Hebrew Highlights 147 Armageddon

 

Shalom.  This is Yuval Shomron, coming to you from the studios of the High Adventure Global Broadcasting Network in Jerusalem.

          The Battle of Armageddon is outlined in various verses in Ezekiel 38-39, and Revelations 16.  The name comes from the Hebrew Har-Megidon, or Megiddo. This is actually a hill overlooking the Plain of Megiddo, or the Jezreel Valley.

          When I say outlined, I mean just that.  Although your imagination can run wild reading about the famous last battle, there are very few facts in the description.  Even the major players, Gog and Magog, have been the center of centuries of debate.  The truth is, nobody knows for sure who they might be.

          “Now hang on”, you might say, “I read a book that explained the whole battle in great detail.”    I’m sure you did.  Many books have been written, and some of them may get close to the truth of the events which will take place after the great tribulation.

          However, I would like to point something out.  Never in history has any Biblical prophecy been fully understood BEFORE it happened.  Let me say that again.  NEVER in history has any Biblical prophecy been fully understood BEFORE it happened.

          If anyone listening can think of one, I’ll be happy to eat my words.

          I personally think it is a real shame that people write books, make movies, and get wealthy by playing on our emotions, using little understood clues sprinkled throughout the scriptures.

          If you insist on reading a book, you may as well enjoy C.S. Lewis’s “The Last Battle.”  At least Lewis admits that it is allegorical fiction, based on Biblical prophecy.

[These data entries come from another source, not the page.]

First-principles data

| crystal | space group | functional | remark | result | expt. |
|---|---|---|---|---|---|
| NiYbSb half-Heusler | - | r2SCAN | - | mass density 9.32 g/cm³; energy above the convex hull of competing phases 52 meV per atom; cohesive energy 3.84 eV/atom; Fermi-level density of states 2.22 per eV per atom | - |
| double perovskite AgCs₂AsBr₆ | - | r2SCAN+rVV10, averaged at 300 K | - | mean hole effective mass m_h* 0.37 m_e | - |
| Rb₄HCl₂ | R-3m | r2SCAN+rVV10 | - | formation energy -1.34 eV/atom | - |
| MoPaAlO₇ | R3m | r2SCAN | - | mass density 3.46 g/cm³; cohesive energy 6.47 eV/atom | - |
| Ni₂Ta₂H₃ | P-4m2 | r2SCAN | - | atomic volume 9.2 Å³ per atom | - |
| BiPdDy | F-43m | r2SCAN | 4f levels left out | calculated lowest direct bandgap 0.06 eV | - |
| AgPd₂Li₃ | P-3m1 | r2SCAN | - | atomic volume 14.5 Å³ per atom | - |
| CaMgP2O7 | C2 | r2SCAN | - | ε_∞ 2.68; frequency of the softest optical mode at the Brillouin-zone center 113 1/cm; highest phonon frequency at Γ with the non-analytical term correction 1240 1/cm | - |
| CaTl3O | P4/mmm | r2SCAN+rVV10 | - | mass density 9.66 g/cm³; energy above the convex hull of competing phases 83 meV per atom; cohesive energy 3.65 eV/atom; Fermi-level density of states 0.31 per eV per atom | - |
| CuSrSi | P6₃/mmc | r2SCAN | - | mass density 4.39 g/cm³; energy above the convex hull of competing phases 19 meV per atom; Fermi-level density of states 0.63 per eV per atom | - |
| strontium peroxide | Pnma | r2SCAN+rVV10 | - | formation energy -2.14 eV/atom | SrO2 (I4/mmm): formation enthalpy = -153.6 kcal/mol (298 K) |
| gamma0-lithium magnesium orthosilicate | - | r2SCAN | - | atomic volume 10.4 Å³ per atom | volume = 10.51 Å³/atom (diffraction) |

Calculated properties

1. monoclinic HfSSe [Cm], two-dimensional (2D) nanosheet, 2-layer-thick film: r²SCAN+D3(BJ) (remark: doubtful) ionization energy 6.1 eV
2. cubic AlB₃N₄ [P4̄3m], neutral point defect v_B, 32-atom cell, chemical potentials of the pure elements: MACE-MPA-0 (machine-learned potential) formation energy E_f 3.8 eV
3. Mg4IrPdIn2 [P-6m2], (11-20) surface, 4.6 Å film: DFT-r2SCAN computed band gap Eg 0.0 eV
4. cubic Sr₂ZrAlO₆ [Fm3̄m], point defect Sn_Zr, 1 out of 4: DFT-r2SCAN unit cell dimension a 7.915 Å, average distance from the dopant site to its 6 nearest neighbors 2.039 Å, relative change in volume per atom -0.628 %
5. tetragonal Mn₈Co [I4/mmm]: MACE-MPA-0 (machine-learned potential) (remark: not the ground state) second-order elastic constant C44 112.3 GPa, ν_VRH 0.279, aggregate compressional wave velocity VP 5.082 km s⁻¹, S-wave velocity of the polycrystalline material 2.812 km s⁻¹, elastic-constant Debye temperature TD 418.2 K
6. tetragonal Ti₃IrCo₂ [P4/mmm], neutral point defect v_Ti (8-fold site), 24-atom supercell: PBEsol+DMFT largest long-lived d-shell local moment in the paramagnetic state 0.390 Bohr magnetons, largest instantaneous d-shell magnetic moment 1.624 Bohr magnetons
7. orthorhombic ordered Mg₀.₅Cd₂.₅Ga [Amm2]: DFT-PBEsol ρ 7.417 g/cm³, average nearest-neighbour interatomic distance 2.925 Å, unit cell dimension a 9.217 Å, lattice parameter b 3.087 Å, c 11.42 Å, average bond length from Mg to its 12 closest atoms 3.105 Å
8. trigonal CaPt₃B [P3̄1m]: DFT-PBEsol near-Fermi-level density of states (DOS, window half-width ≈ 0.4 eV) 0.300 states/eV per atom
9. hexagonal Ti₄AlN₃ [P6₃/mmc], point defect Cd_Ti (3-fold site), dopant: Cd, 12.5%: DFT-r2SCAN computed energy gap between occupied and unoccupied states 0.000 eV
10. tetragonal ZrCu₂Si₂ [I4/mmm], (100) facet, 11.2 Å thin film: MVS workfunction 4.8 eV
11. La2Y3Bi4Sb [Imm2]: DFT-r2SCAN ρ 7.474 g/cm³, average nearest-neighbour interatomic distance 3.189 Å, unit cell dimension a 4.551 Å, lattice parameter b 6.452 Å, c 22.73 Å, average bond length from La to its 6 closest atoms 3.254 Å
12. rhombohedral Ru₃RhCo₃ [R3m], (112̄0) facet, 5.2 Å thin film: PET-OMat-S (machine-learned potential) surface energy γ 2.5 J/m²
13. tetragonal ScMnGe [P4/nmm], point defect Cr_Mn, 1 out of 8: PBEsol+DMFT largest long-lived d-shell local moment in the paramagnetic state 2.428 Bohr magnetons, largest instantaneous d-shell magnetic moment 2.907 Bohr magnetons
14. monoclinic CaLaCuTe₃ [P2₁/m], (110) facet, 7.7 Å thin film: TASK computed band gap Eg 2.0 eV
15. V4Rh5, (100) film, about 8 Å thick ({110} on the underlying cubic axes): MS-B86bl workfunction 4.1 eV
16. rhombohedral CaMgAu₂ [R3̄m], (101̄0) facet, 9.4 Å thin film: DFT-r2SCAN workfunction 3.3 eV
17. trigonal InMnGaF₆ [P312], (112̄0) facet, 10.9 Å thin film: PBEsol+DMFT largest long-lived d-shell local moment in the paramagnetic state 4.922 Bohr magnetons, largest instantaneous d-shell magnetic moment 4.929 Bohr magnetons
18. Ca6SbP5 [P31m]: DFT-r2SCAN (remark: doubtful) optical constant n at 589 nm 3.965, extinction coefficient κ (λ = 589 nm) 0.558
19. Zr2PdGa [P4/mmm], (110) surface, 10.7 Å film: DFT-HSE06 near-Fermi-level density of states (DOS, window half-width ≈ 0.2 eV) 0.498 states/eV per atom
20. orthorhombic Sc₃Te₄ [Pbam], neutral point defect Teᵢ, 28-atom supercell: DFT-PBEsol near-Fermi-level density of states (DOS, window half-width ≈ 0.4 eV) 0.321 states/eV per atom
21. orthorhombic Mg₃La₄ [Cmmm]: DFT-r2SCAN near-Fermi-level density of states (DOS, window half-width ≈ 0.4 eV) 1.353 states/eV per atom
22. tetragonal Pb₅SSe₂Te₂ [I4mm], (010) facet, 9.3 Å thin film: GAM (remark: doubtful: it includes the strain energy of another functional's geometry) surface energy γ 0.1 J/m²
23. Pt3ZnSb2 [Cmcm]: BLYP near-Fermi-level density of states (DOS, window half-width ≈ 0.4 eV) 0.388 states/eV per atom
24. α-PbO2-type TiO₂, point defect Ba_Ti, 1 out of 16: GAM (remark: doubtful: it includes the strain energy of another functional's geometry) energy of substitution 5.0 eV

          There is no doubt that the political center of the Great Battle will be Jerusalem, yet the physical brunt of the fighting will take place in the valley of Jezreel, or Armageddon.  It is a natural area for staging battles, with large openings to the North, East, and West.  Many battles took place there in the Bible.

          On the Northern side of the valley, rises Nazareth.  As a young boy growing up, Yeshua would have had a good few of this wide plain.  I wonder if he cried as he pondered the blood flowing there as described by the prophets.

          On the West end, the valley is overlooked by the Carmel Mountain ridge, and in particular, the site where Elijah challenged the prophets of Baal, another famous battle between good and evil.

          So, what am I saying?  Should we just ignore the prophecies about the last battle?  Absolutely not.  We should know them, and we should study them, and even discuss possible scenarios.  Then, when the prophecy IS fulfilled, we will recognize it.  What we SHOULD NOT do is claim to have all the answers right now. 

         

 

Next time you run out to buy the latest book on the end times, remember, first of all, MAT 24:4, “And Jesus answered and said to them, "See to it that no one misleads you,” which started His answer to questions about the end times.  His ending is even stronger, MAT 24:36 "But of that day and hour no one knows, not even the angels of heaven, nor the Son, but the Father alone.”